An Investigation into the Impact of Dialogue Journal Writing on the Writing Motivation of EFL Freshman Students in Ethiopia(مقاله علمی وزارت علوم)
منبع:
Applied Research on English Language, V. ۱۴, N. ۱ , ۲۰۲۵
29 - 52
حوزههای تخصصی:
Dialogue journal writing is extensively regarded as an effective technique for enhancing the writing motivation of EFL/ESL students. However, studies on how dialogue journal writing enhances EFL students’ writing motivation are scarce in the Ethiopian context. This study investigates the impact of dialogue journal writing on freshman EFL students’ writing motivation. Employing a quasi-experimental design, two intact groups were selected from students in the social science stream. After checking their comparability at the onset of the intervention, the two groups were randomly assigned into experimental (n = 37) and comparison groups (n = 35) using coin flipping.

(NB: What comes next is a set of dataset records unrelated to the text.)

First-principles data

[DFT (r2SCAN)] intermetallic V12CrGa3 (Pmmm, No. 47): volume per atom = 13.4 Å³ per atom
[DFT (r2SCAN)] yttrium platinum gallium germanide Y3PtGa3Ge2 (P-62m, No. 189): volume per atom = 19.8 Å³ per atom
[DFT (r2SCAN)] scandium nickel palladium carbide Sc2NiPdC (P4/mmm, No. 123): volume per atom = 15.0 Å³ per atom
[r²SCAN+rVV10] SbOF (antimony(III) oxyfluoride) (P21/c, No. 14): volume per atom = 15.2 Å³ per atom [observed: SbOF (Pnma): volume = 16.62 Å³/atom (diffraction)]
[DFT (r2SCAN)] intermetallic Pd6Pt3Al (P21/m, No. 11): volume per atom = 14.8 Å³ per atom
[DFT (r2SCAN)] intermetallic HfFeAl (Amm2, No. 38): volume per atom = 15.7 Å³ per atom
[DFT (r2SCAN)] intermetallic Ti6WCo5 (Cmmm, No. 65): volume per atom = 13.8 Å³ per atom
[r²SCAN+U] Cr3FeO24P6 (P1, No. 1): volume per atom = 12.4 Å³ per atom
[DFT (r2SCAN)] CaH4C4O6 (calcium tartrate) (C2221, No. 20): volume per atom = 9.1 Å³ per atom [observed: volume = 9.19 Å³/atom (298 K, diffraction)]
[r²SCAN+rVV10] As2Ba4BrCl (P2/m, No. 10): volume per atom = 37.0 Å³ per atom
[DFT (r2SCAN)] Ba3InGa4 (C2/m): volume per atom = 31.3 Å³ per atom
[DFT (r2SCAN)] yttrium rhodium antimonide Y2Rh2Sb (Immm, No. 71): volume per atom = 21.1 Å³ per atom
[r²SCAN+U] yttrium vanadium tungsten oxide YVW2O8 (P2/c, No. 13): volume per atom = 11.9 Å³ per atom
[r²SCAN+rVV10] C10H11NOS (P-1, No. 2): volume per atom = 8.8 Å³ per atom [observed: volume = 9.58 Å³/atom (298 K, diffraction)]
[DFT (r2SCAN)] intermetallic Y2Fe3Sn5 (C2/m, No. 12): volume per atom = 21.1 Å³ per atom
[DFT (r2SCAN)] lanthanum zirconium nickel arsenide LaZrNi2As2 (P-3m1, No. 164): volume per atom = 18.2 Å³ per atom
[DFT (r2SCAN)] Y4AgS2 (Cmcm): volume per atom = 24.4 Å³ per atom
[DFT (r2SCAN)] K2Cu3CdF12 (R-3m): volume per atom = 14.4 Å³ per atom
[DFT (r2SCAN)] intermetallic SrScAu2 (P4/mmm, No. 123): volume per atom = 23.1 Å³ per atom
[DFT (r2SCAN)] Ta4Ir5Ga (Pmmm): volume per atom = 15.5 Å³ per atom
[r²SCAN+rVV10] C17H13BF4N2O3 (P-1, No. 2): volume per atom = 9.3 Å³ per atom
[r²SCAN+U] lithium strontium cobalt fluoride LiSrCoF6 (P21/c, No. 14): volume per atom = 13.0 Å³ per atom [observed: volume = 13.10 Å³/atom (diffraction)]
[DFT (r2SCAN)] lanthanum yttrium aluminum oxide LaY2AlO (P4/mmm, No. 123): volume per atom = 22.7 Å³ per atom
[r²SCAN+rVV10] CaAg2SnBr6 (R-3): volume per atom = 29.8 Å³ per atom
[r²SCAN+rVV10] HSrTe (R3m, No. 160): volume per atom = 25.4 Å³ per atom
[DFT (r2SCAN)] intermetallic DyCr4Al8 (I4/mmm, No. 139): volume per atom = 16.2 Å³ per atom
[DFT (r2SCAN)] Eu2MgVO6 (C2/m): volume per atom = 11.4 Å³ per atom
[DFT (r2SCAN)] lead gallium sulfide Pb2Ga2S5 (Pbca, No. 61): volume per atom = 23.6 Å³ per atom
[DFT (r2SCAN)] BCFeSc (P4/nmm, No. 129): volume per atom = 10.9 Å³ per atom
[DFT (r2SCAN)] zirconium vanadium copper germanide ZrVCu2Ge4 (P4mm, No. 99): volume per atom = 15.2 Å³ per atom
[DFT (r2SCAN)] As4Ni2Pd2TiZr2 (Pm, No. 6): volume per atom = 16.7 Å³ per atom
[DFT (r2SCAN)] Zr4GaSi (P4/mcc): volume per atom = 19.9 Å³ per atom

First-principles data

* In₃Ga₂As₄Sb in R3m, #160, substitutional Hg on the Ga site (Hg_Ga) (site 2 of 2), 1 in 8: PBEsol (remark: doubtful) substitutional energy 0.90 eV
* Sn₃BiTe₄ in R-3m, #166, (10-10) slab, 5.3 Å film: LDA density of states N(E) averaged over approximately EF ± 0.2 eV 0.275 states/eV per atom
* Bi₂Se₂Te in R3m, #160, two-dimensional structure, 2 layers: HSE06+D3 calculated minimum direct energy gap 0.883 eV; vs experimental value: bulk Bi2Se2Te (alloy, R-3m): band gap = 0.25 eV (ARPES at 10-80 K)
* ZrSSe in P2/m, #10, two-dimensional structure, 3 layers: r²SCAN+rVV10 ionization potential (IP) 6.21 eV
* Sr3MnN3 in P63/m, S substituting for N, 1 in 12: optB86b-vdW density of states N(E) averaged over approximately EF ± 0.4 eV 0.500 states/eV per atom, spin polarization around the Fermi energy 46.99 %, total spin moment ms of the cell 6.181 μ_B, maximum atom-resolved spin moment 1.689 μ_B
* CaGe3, (101) film, about 13 Å thick, with Si for the outermost Ge: PBEsol avg. NN distance rNN 2.660 Å, z_max − z_min of the atomic positions 11.42 Å, first-neighbor distance from a substitutional site to the film's host atoms 2.469 Å
* CsAlBiH in P3m1, #156: HISS+SOC volume per atom 30.0 A^3/atom
* delafossite AgInO2 in R-3m, Fe substituting for In, 25% Fe: r2SCAN total spin moment ms of the cell 5 μ_B, maximum atom-resolved spin moment 4.130 μ_B
* ZnInGaSe₃Te in P1, #1, neutral Ga-on-Te antisite (Ga_Te), 35-atom cell, from the pure elements: PBEsol formation enthalpy 2.12 eV
* NaCa2NTe in C2/m: HSE06 calculated energy band gap 1.04 eV
* BaIn₂Te₄ in I422, #97, (100) slab, 4.2 Å film: HISS ionization potential (IP) 6.16 eV
* NbPdSi in Pnma, #62, substitutional Pt on the Pd site (Pt_Pd), 1 in 8: HSE06 density of states N(E) averaged over approximately EF ± 0.4 eV 0.406 states/eV per atom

Following this, the experimental group was instructed writing for 10 weeks based on the dialogue journal writing approach and the comparison group for the same period, but following the conventional approach. Data were collected before and after the intervention through a writing motivation questionnaire from both groups. The collected data were analyzed using an independent sample t-test, a paired sample t-test, and one-way MANOVA. The result of the study revealed that dialogue journal writing significantly enhanced the experimental group students' overall writing motivation (p<0.05), with a large effect size (d = 1.46), and its sub-components (enjoyment, self-efficacy, instrumentality, recognition, and effort), (p<0.05), with a moderate effect size (η²p = 0.371) when these sub-components were considered combined. The finding suggests that dialogue journal writing can effectively enhance EFL students’ writing motivation. Therefore, university EFL teachers are recommended to use dialogue journal writing in their writing classes to improve their students’ writing motivation.